There is plenty of accommodation there, mostly self-contained, but we stayed at a lovely place in the middle of a farm, where all the meals were included. That’s not normally my scene, but every now and again some indulgence feels good. The two of us slept like tops compared to home in Sydney, because there was no passing train noise, no street lights, no neighbourhood dogs & cats, no screaming kids, no screeching tyres……….just peace and quiet. Could we possibly move here to live? Nice thought, perhaps in retirement. The weather was great, too, no rain, just a steady wind which is what you’d expect in the middle of Bass Strait. The wind was an unexpected plus because it kept flies away and kept humidity low, absolutely great for walking.

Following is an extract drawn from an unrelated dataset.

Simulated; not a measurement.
{"formula": "Sr2NiAgP2", "space_group": "P-6m2", "property": "relaxed structure and formation energy", "method": {"name": "r²SCAN", "program": "dft", "known_error": "On compounds other than oxides and halides in our tests, it missed measured formation enthalpies by 0.06 eV per atom and volumes by 1.6% on average. Its competing phases and elements may have used any of our builds. Put on one zero, their energies agreed within 0.13 meV per atom in nine of ten, but about one magnetic run in fifty ended in another state."}, "notes": ["A learned potential took the relaxation's first steps, and DFT finished it. No distortion of lower symmetry was looked for, except any that an order of spins or orbitals brings, so the crystal may be unstable against one.", "The hull is built from a list of measured and predicted phases of these elements, in the same method. Most of those were relaxed by a learned potential and then loosely by DFT, which in a few left the potential's cell as it was.", "In our tests the cohesive energies of 22 transition metals missed by 0.4 eV per atom on average, and a compound carries its elements' errors in proportion.", "The states at the Fermi level are averaged over about 0.1 eV.", "A label such as P1 counts that element's sites, in the structure's order.", "Our list of phases has no other structure of this formula, so none was compared."], "structure": {"cell": {"a": 4.15, "c": 8.74}, "sites": [["Sr", "2g", 0, 0, 0.2373], ["Ni", "1c", "1/3", "2/3", 0], ["Ag", "1f", "2/3", "1/3", 0.5], ["P", "1d", "1/3", "2/3", 0.5], ["P", "1e", "2/3", "1/3", 0]], "relaxed_in": "r²SCAN", "before_relaxation": {"source": "a calculated one from the Open Quantum Materials Database", "space_group": "P-6m2", "cell": {"a": 4.168, "c": 8.78}, "sites": [["Sr", "2g", 0, 0, 0.2374], ["Ni", "1c", "1/3", "2/3", 0], ["Ag", "1f", "2/3", "1/3", 0.5], ["P", "1d", "1/3", "2/3", 0.5], ["P", "1e", "2/3", "1/3", 0]]}}, "values": {"formation_energy_eV_per_atom": -0.852, "energy_above_hull_meV_per_atom": 96, "cohesive_energy_eV_per_atom": 3.83, "band_gap_eV": 0.0, "states_at_fermi_level_per_eV_per_atom": 0.34, "unenhanced_sommerfeld_coefficient_mJ_per_K2_per_mol_of_atoms": 0.8, "density_g_per_cm3": 5.14, "volume_Å3_per_atom": 21.73, "magnetic_order": "none", "dimensions_of_bonding": 3, "is_polar": false, "nearest_neighbours_Å": {"Ag–P": 2.4, "Ni–P": 2.4, "Sr–Ni": 3.17}, "neighbours": {"Sr": "3 Ni at 3.17 Å, 6 P (3 at 3.17 and 3 at 3.32 Å) and 3 Ag at 3.32 Å [SrP₆ octahedron, angles 77 to 100°]", "Ni": "3 P at 2.40 Å and 6 Sr at 3.17 Å [NiP₃ trigonal plane]", "Ag": "3 P at 2.40 Å and 6 Sr at 3.32 Å [AgP₃ trigonal plane]", "P1": "3 Ag at 2.40 Å and 6 Sr at 3.32 Å", "P2": "3 Ni at 2.40 Å and 6 Sr at 3.17 Å"}, "lowest_mixture_of_other_formulas": [{"formula": "SrAgP", "space_group": "P6_3/mmc", "share_of_atoms": 0.5, "formation_energy_eV_per_atom": -0.89, "structure_is_from": "the Materials Project"}, {"formula": "SrNiP", "space_group": "Cmce", "share_of_atoms": 0.5, "formation_energy_eV_per_atom": -1.005, "structure_is_by_analogy": true}], "energy_above_that_mixture_meV_per_atom": 96}, "notes_on_the_results": {"notes": ["Through its 6 P, Sr shares faces with 2 Sr, edges with 6 Sr, 3 Ni and 3 Ag, and corners with 12 Sr (Sr–P–Sr 136 to 138°), 3 Ni and 3 Ag. Through its 3 P, Ni shares edges with 6 Sr, and corners with 6 Sr and 6 Ni (Ni–P–Ni 120°). Through its 3 P, Ag shares edges with 6 Sr, and corners with 6 Sr and 6 Ag (Ag–P–Ag 120°).", "The formation energy is relative to fcc Sr (ferromagnetic in r²SCAN, unlike the real metal; the moments lower that metal by about 8 meV per Sr atom), ferromagnetic fcc Ni, fcc Ag and black P (measured enthalpies usually start from red P or else from white P, which lies higher).", "Weak moments appear on a coarse mesh of k-points, but not on the finest."]}, "run_times": {"relaxation_and_ground_state": ["The learned potential PET-OMat, first guess at the structure, which DFT may not use (6 atoms): 8 s on 4 vCPUs (Intel Xeon).", "r²SCAN single point, 9 runs: from 7 s (6 atoms, 324 k-points, light settings) to 32 s (12 atoms, 162 k-points, spin-polarised, light settings) on 4 vCPUs (AMD EPYC), summing to 2.6 min.", "r²SCAN single point, 2 runs (12 atoms, 200 k-points, spin-polarised, light settings): 19 to 21 s each on 16 vCPUs (AMD EPYC).", "r²SCAN relaxation, 3 runs (6 atoms, 5 steps): from 10 s to 13 s (both of those: 405 k-points, spin-polarised) on 16 vCPUs (AMD EPYC), summing to 34 s.", "r²SCAN single point with band energies (6 atoms, 500 k-points, bands at 158 k-points): 17 s on 4 vCPUs (AMD EPYC).", "Together these used 32 vCPU-minutes."]}}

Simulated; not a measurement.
{"formula": "TbPO4", "space_group": "I4_1/amd", "property": "relaxed structure and ground state", "method": {"name": "rVV10", "program": "VASP 6.6.1", "in_general": "The crystal is relaxed with density functional theory in VASP, a plane-wave PAW code, using rVV10, a nonlocal van der Waals functional, with spin. DFT starts from a learned potential's guess (PET-MAD or PET-OMat) where that lies near the starting structure, and from the starting structure too where the guess goes far. A few collinear magnetic orders are tried wherever a moment survives, and the relaxation keeps the starting symmetry unless such an order lowers it. All this is at 0 K, for perfectly ordered crystals, without zero-point energy, spin–orbit coupling or a Hubbard U. VASP gives the energies, forces and stresses, and our own optimiser moves the atoms and the cell, with the stress corrected for the finite cutoff.", "caveats": ["Holding 4f in the core can leave false steps in formation energy against La and Lu, which keep it in the valence. We haven't measured them in rVV10. A frozen 4f shell overstates the lanthanides' contraction. In our r²SCAN tests against measured cells, insulators' volumes were typically 2% too large with Pr or Nd and 1 to 2% too small with Dy to Tm, against 0.5% too large with Y, La or Lu.", "Our PAW files hold the 4f electrons of Tb in the core, as those of a trivalent ion, so its 4f moments and levels are left out unless a method treats that shell by name."]}, "notes": ["Tb is calculated as trivalent, with its 4f electrons held in the core, so their moment and levels are left out.", "Holding 4f in the core can leave false steps in formation energy against La and Lu, which keep it in the valence. We haven't measured them in rVV10. A frozen 4f shell overstates the lanthanides' contraction. In our r²SCAN tests against measured cells, insulators' volumes were typically 2% too large with Pr or Nd and 1 to 2% too small with Dy to Tm, against 0.5% too large with Y, La or Lu."], "values": {"volume_Å3_per_atom": 12.43, "density_g_per_cm3": 5.66, "formation_energy_eV_per_atom": -3.153, "band_gap_eV": 5.6, "least_direct_gap_eV": 5.6, "magnetic_order_without_4f_moments": "none"}, "structure": {"origin_choice": 2, "cell": {"a": 6.974, "c": 6.131}, "sites": [["Tb", "4a", 0, 0.75, 0.125], ["P", "4b", 0, 0.25, 0.375], ["O", "16h", 0, 0.0751, 0.2163]], "relaxed_in": "rVV10", "starting_structure": "a measured one from the Crystallography Open Database", "before_relaxation": {"space_group": "I4_1/amd", "origin_choice": 2, "cell": {"a": 6.931, "c": 6.061}, "sites": [["Tb", "4a", 0, 0.75, 0.125], ["P", "4b", 0, 0.25, 0.375], ["O", "16h", 0, 0.0764, 0.2175]]}}, "measured": ["Measured at an unlisted temperature: a = 6.931 Å and c = 6.061 Å (Ni et al., American Mineralogist 80, 21, 1995; COD 9001655). The relaxed volume is 2.4% larger. In the measured cell, the relaxed fractional coordinates put every atom within 0.02 Å of its measured place."], "notes_on_the_results": {"notes": ["Relaxed TbPO₄: space group I4_1/amd, 12 atoms in the primitive cell, 12.43 Å³ per atom, 5.66 g/cm³", "Neighbours: Tb has 8 O (4 at 2.34 and 4 at 2.42 Å) [distorted TbO₈ triangular dodecahedron]. P has 4 O at 1.56 Å. O has 1 P at 1.56 Å and 2 Tb at 2.34 and 2.42 Å. The shortest Tb–Tb distance is 3.81 Å.", "Formation energy: −3.153 eV per atom, from hcp Tb (space group P6_3/mmc), black P (space group Cmce; measured enthalpies start from red P or else from white P, which lies higher) and O₂ molecules.", "Magnetism: no moments survive from a start with parallel spins. Tb's 4f moment is left out, since its 4f electrons are held in the core.", "Band gap (rVV10): 5.60 eV, direct, at Γ."]}, "run_times": {"this_calculation": ["VASP, rVV10 single point, 2 runs (12 atoms): 25 s (32 k-points, spin-polarised, light settings) and 42 s (5×5×5 k-mesh) on 16 vCPUs (AMD EPYC).", "The learned potential PET-OMat, finite-difference Hessian to precondition DFT's relaxation (12 atoms): 9 s on 4 vCPUs (Intel Xeon).", "VASP, rVV10 relaxation (12 atoms, 32 k-points, 4 steps): 91 s on 16 vCPUs (AMD EPYC).", "VASP, rVV10 single point with band energies (12 atoms, 4×4×4 k-mesh, bands at 78 k-points): 79 s on 16 vCPUs (Intel Xeon).", "Together these used 64 vCPU-minutes."]}}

Locals said that there’s a huge range of rainfall here, from over a metre each year on the mountain tops right down to about 500mm in other places. That’s about what Canberra gets, not much.

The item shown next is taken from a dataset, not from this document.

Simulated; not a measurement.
{"formula": "Ti3PdC", "space_group": "Imma", "property": "optical response and colour of a metal", "method": {"name": "r²SCAN", "program": "dft", "known_error": "In our tests on 21 metals, its reflectance near 633 nm missed the measured one by 4 percentage points in the median, but by 19 to 28 in copper, TiN and AuAl₂, and in an earlier test by 38 in VN."}, "notes": ["The spectrum is that of independent particles, without local fields or spin–orbit coupling. The free electrons' damping isn't calculated, but taken as 0.1 eV. The transitions between bands are smeared by 0.1 eV, and their lifetimes, which would smooth peaks and dips, are left out.", "A reflectance is a flat surface's at normal incidence, and the colour is that of its mirror reflection in daylight. They and ε are means over polarisations. The film is free-standing and has that mean ε, and the sunlight is AM1.5G. The sphere is far smaller than the wavelength, and a value for a range is a mean over photon energy. The dip is the lowest clear local minimum from 390 to 750 nm, and its place is only rough.", "The lowest plasmon is taken as the first energy at which ε₁ rises through zero with an ε₂ under 2, or under 5 if that zero is sharp. The strongest peak of energy loss can lie far higher. Over 8 eV ε₁ often grazes zero, so the plasmon can be many eV wide, and another zero could have counted. Its energy hasn't been tested against measurement."], "values": {"unscreened_plasma_energy_of_free_electrons_eV": 2.72, "least_unscreened_plasma_energy_over_polarisations_eV": 2.48, "polarisation_of_plasmon_and_onset": "along c", "lowest_plasmon_eV": 13.44, "interband_onset_eV": null, "reflectance_percent": {"450 nm": 48, "550 nm": 44, "633 nm": 49, "650 nm": 48}, "permittivity_at_633_nm": {"ε1": 5.6, "ε2": 19}, "dip_in_reflectance": {"wavelength_nm": 540, "reflectance_percent": 44}, "interband_ε2": {"0.5 eV": 40, "0.75 eV": 35, "1 eV": 34, "1.25 eV": 28, "1.5 eV": 18, "2 eV": 18, "3 eV": 17, "5 eV": 10}, "colour_CIELAB": {"L*": 74, "a*": 4, "b*": -2, "C*": 4}, "sunlight_absorbed_by_an_opaque_piece_percent": 48, "daylight_through_a_10_nm_film_percent": 27, "width_of_hyperbolic_range_eV": 0.0, "absorption_of_a_small_sphere_in_water_um2_per_um3": {"400 to 700 nm": 13, "700 to 1350 nm": 5.4}, "mean_interband_ε2_from_800_to_2500_nm": 31}, "structure": {"cell": {"a": 5.925, "b": 8.234, "c": 5.827}, "sites": [["Ti", "4e", 0, 0.25, 0.0814], ["Ti", "8g", 0.25, 0.5427, 0.25], ["Pd", "4e", 0, 0.25, 0.5079], ["C", "4a", 0, 0, 0]], "relaxed_in": "r²SCAN", "starting_structure": "a calculated one from the Open Quantum Materials Database"}, "ground_state": {"method": "r²SCAN", "program": "dft", "energy_above_hull_meV_per_atom": 0, "magnetic_order": "none"}, "notes_on_the_results": {"notes": ["The free electrons' plasma energy is 2.72 eV (2.5 along a, 2.8 along b and 2.8 along c). The plasmon is given for light polarised along c, where the crystal conducts best. That polarisation's ε₁ first rises through zero at 0.43 eV, but with an ε₂ of 56 that is too damped to count as a plasmon. The lowest zero that is sharp, or has little loss, is the plasmon at 13.44 eV.", "For light polarised along c, the ε₂ of the transitions between bands is already over 1 at 0.3 eV, the lowest energy that is looked at, so no onset is given. A clear window, in which it stays under 1 just above the plasmon, is looked for only where the plasmon lies under 5 eV.", "At 633 nm, depending on the polarisation, it reflects 48% along a, 48% along b and 50% along c, a contrast of 2 points.", "The absorption of a small sphere of it in water has no strong, clear peak between 0.5 and 5 eV, but rises to 48 μm² per μm³ by 5 eV. The sphere's plasmon needs ε₁ near −3.5 and a small ε₂.", "From 4.59 eV to 5.47 eV, ε₁ is negative for one polarisation and positive for another, and that is the widest of several such stretches. But to count as hyperbolic it has to be larger in size than ε₂ in both, and no such range is 0.05 eV wide. Within that stretch it comes nearest at 5.16 eV, where ε is 0.23 + 9.1i along a, 1.0 + 9.9i along b and −1.9 + 11i along c."]}, "run_times": {"this_property": ["r²SCAN single point with independent-particle optics (10 atoms, 432 k-points, 144 bands, k·p interpolation between the k-points): 2.1 min on 4 vCPUs (Intel Xeon)."]}}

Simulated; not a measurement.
{"formula": "Li3As", "space_group": "P6_3/mmc", "property": "Seebeck coefficient against doping and temperature", "of": {"carriers": "holes"}, "method": {"name": "Boltzmann equation at a constant relaxation time, on r²SCAN's bands with spin–orbit coupling", "program": "The DFT code and BoltzTraP2 26.3.1", "known_error": "In our tests on 18 doped crystals with gaps under 1 eV in r²SCAN, it missed 76 measured coefficients by 24 μV/K in the median, and nine in ten by under 100."}, "notes": ["BoltzTraP2 interpolated the bands from 99 k-points that symmetry leaves distinct, and misses further points near the edges by about 2 meV.", "Each mass is that of one parabolic band with as many holes and the same conductivity or Seebeck coefficient. Those are of the holes alone, and count the undoped crystal's own among them.", "The values without an axis are for grains of all orientations side by side.", "While one sign of carrier conducts, the coefficient depends on how the relaxation time changes with energy, and not on its length. The second set of values has scattering in proportion to the density of states, which in doped crystals missed measurements by more, nearly always falling short, and sometimes had the wrong sign.", "Doping only moves the Fermi level in the static crystal's bands, which is crude at 10²¹ per cm³. Phonon drag and polarons are left out, and whether the crystal can be so doped or so heated isn't calculated."], "caution": "Some of these results are doubtful; see the notes after them.", "values": {"net_doping_per_cm3": [1e+18, 1e+19, 1e+20, 1e+21], "seebeck_coefficient_microvolt_per_K": {"300 K": [457, 266, 120, 48], "600 K": [590, 394, 218, 91], "900 K": [570, 471, 283, 127]}, "seebeck_coefficient_with_scattering_by_density_of_states_microvolt_per_K": {"300 K": [382, 193, 56, 27], "600 K": [496, 301, 132, 51], "900 K": [323, 371, 193, 73]}, "seebeck_coefficient_by_axis_microvolt_per_K": {"a": {"300 K": [453, 262, 116, 50], "600 K": [587, 392, 218, 94], "900 K": [602, 472, 285, 130]}, "c": {"300 K": [487, 295, 139, 32], "600 K": [606, 409, 224, 67], "900 K": [394, 463, 273, 104]}}, "conductivity_over_relaxation_time_1e18_per_ohm_m_s": {"300 K": [0.039, 0.37, 3.1, 30], "600 K": [0.032, 0.32, 3.0, 29], "900 K": [0.033, 0.3, 3.0, 29]}, "conductivity_over_relaxation_time_by_axis_1e18_per_ohm_m_s": {"a": {"300 K": [0.052, 0.5, 4.0, 39], "600 K": [0.042, 0.41, 3.9, 38], "900 K": [0.042, 0.39, 3.9, 38]}, "c": {"300 K": [0.012, 0.12, 1.2, 12], "600 K": [0.013, 0.13, 1.3, 11], "900 K": [0.015, 0.12, 1.2, 10]}}, "undoped_seebeck_coefficient_microvolt_per_K": {"600 K": -428, "900 K": -302}, "undoped_seebeck_coefficient_with_scattering_by_density_of_states_microvolt_per_K": {"600 K": -688, "900 K": -514}, "undoped_seebeck_coefficient_by_axis_microvolt_per_K": {"a": {"600 K": -251, "900 K": -171}, "c": {"600 K": -768, "900 K": -549}}, "undoped_conductivity_over_relaxation_time_1e18_per_ohm_m_s": {"600 K": 0.00042, "900 K": 0.018}, "undoped_conductivity_over_relaxation_time_by_axis_1e18_per_ohm_m_s": {"a": {"600 K": 0.00041, "900 K": 0.018}, "c": {"600 K": 0.00043, "900 K": 0.019}}, "undoped_carriers_of_each_sign_per_cm3": {"600 K": 3500000000000000.0, "900 K": 1.6e+17}, "fermi_level_below_the_valence_band_top_eV": {"300 K": [-0.07, -0.01, 0.08, 0.3], "600 K": [-0.21, -0.09, 0.05, 0.29], "900 K": [-0.38, -0.2, -0.01, 0.27]}, "conductivity_mass_in_electron_masses": {"300 K": [0.73, 0.75, 0.91, 0.95], "600 K": [0.88, 0.89, 0.93, 0.96], "900 K": [0.93, 0.93, 0.95, 0.97]}, "seebeck_mass_in_electron_masses": {"300 K": [0.75, 0.77, 0.97, 1.6], "600 K": [1.1, 1.1, 1.2, 1.6], "900 K": [1.3, 1.3, 1.4, 1.6]}, "highest_power_factor_over_relaxation_time_1e10_W_per_m_K2_s": {"300 K": 7.5, "600 K": 24, "900 K": 46}, "doping_at_that_power_factor_per_cm3": {"300 K": 6e+20, "600 K": 8e+20, "900 K": 1e+21}, "seebeck_coefficient_at_that_power_factor_microvolt_per_K": {"300 K": 65, "600 K": 100, "900 K": 127}, "with_a_coefficient_of_at_least_100_microvolt_per_K": {"highest_power_factor_over_relaxation_time_1e10_W_per_m_K2_s": {"300 K": 5.2}, "doping_at_that_power_factor_per_cm3": {"300 K": 2e+20}, "seebeck_coefficient_at_that_power_factor_microvolt_per_K": {"300 K": 100}}, "gap_of_these_bands_eV": 0.96}, "structure": {"cell": {"a": 4.353, "c": 7.772}, "sites": [["Li", "2b", 0, 0, 0.25], ["Li", "4f", "1/3", "2/3", 0.5848], ["As", "2c", "1/3", "2/3", 0.25]], "relaxed_in": "r²SCAN", "starting_structure": "a measured one from the Crystallography Open Database"}, "ground_state": {"method": "r²SCAN", "program": "dft", "energy_above_hull_meV_per_atom": 0, "magnetic_order": "none"}, "notes_on_the_results": {"notes": ["The undoped crystal's own electrons and holes change the coefficient by 10 μV/K or more up to 10¹⁸ per cm³ at 900 K, and the second set's often at heavier doping and lower temperature too. Those values hang on the gap, and on giving electrons and holes the same relaxation time. r²SCAN usually makes a gap too narrow. HSE06 gives these bands a gap of 1.08 eV.", "The bands have a gap of 0.96 eV, against a gap of 1.05 eV without spin–orbit coupling.", "Within 0.3 eV of their top, the valence bands have maxima at Γ (one valley) and at Γ (one valley, 0.15 eV lower).", "The undoped values hang on the gap, and the coefficient above all on the assumption that electrons and holes have the same relaxation time. At 600 K they hold only for a perfect crystal, since a real one's defects can outnumber so few carriers. At 300 K the gap is too wide for the sums to give them.", "The highest power factor is sought among the dopings of 10¹⁷ to 10²¹ per cm³ that give the coefficient the carriers' own sign, and leave the Fermi level within 0.5 eV of the gap. At 900 K it is still rising at one of those limits. At 300 K its coefficient is under 100 μV/K in size, so the carriers' own conduction of heat would leave a poor thermoelectric.", "The remaining notes are on the crystal's structure and ground state.", "Learned potentials relaxed some other structures of this formula and put them higher, and DFT didn't calculate them, so one may still be lower.", "At its size, the gap in r²SCAN is typically 20 to 40% too narrow, by our tests, and can be under half the real one."]}, "run_times": {"this_property": ["r²SCAN+SOC single point with band energies, 2 runs (8 atoms, 81 k-points): 6 s (bands at 36 k-points) and 7 s (bands at 80 k-points) on 16 vCPUs (AMD EPYC).", "r²SCAN+SOC single point with band energies (8 atoms, 81 k-points, bands at 23 k-points): 8 s on 4 vCPUs (AMD EPYC).", "BoltzTraP2, band interpolation and Boltzmann transport (8 atoms, 6 bands, 99 irreducible k-points): 6 s on 4 vCPUs (AMD EPYC).", "BoltzTraP2, band interpolation and search for valleys (8 atoms, 6 bands, 99 irreducible k-points): 3 s on 4 vCPUs (AMD EPYC).", "Together these used 4.6 vCPU-minutes."]}}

The bus driver always waved to the other drivers. He didn’t know them all, but everyone waves, just in case. A non-wave might be remembered for years. Us walkers down the back came up with a theory that women drivers had a different waving style compared with the men. Men just raised one or two fingers which looked really rude, but was the minimum energy style. Women were more likely to let the steering wheel go and enthusiastically wave a whole hand. Sometimes women didn’t wave at all, but it seemed to happen when there was something else going on in the car. Everyone drove slowly so that didn’t matter either.
After one short walking day, our guide took us to the local museum, and don’t be fooled by the small size of Flinders Island, this museum is very well done. This sounds like an advert, which it’s not, but it could be, because the lady running the place, Kate, asked if we’d seen her wombats. Of course we hadn’t, so she gave us two cute little 12 month old wombats to play with. I’d never even seen a wombat before, much less a little one. They were like puppy dogs, investigating things, running, tumbling over and following each other everywhere. They went to sleep as soon as we picked them up, which made the girls go a bit clucky. Then Kate brought out an even smaller baby wombat, this one so small that it sat in just one open hand. Can I take him home?
There were lots of other animals there, kangaroos, pademelons, wombats and heaps of birds. I can’t remember their names, but there are animals everywhere you look. “Don’t drive at night” said our guide, and I believe him.
Flinders Island sure is a great place for walking, and obviously has a lot more going for it as well. Put it on your list of ‘must’ places to visit.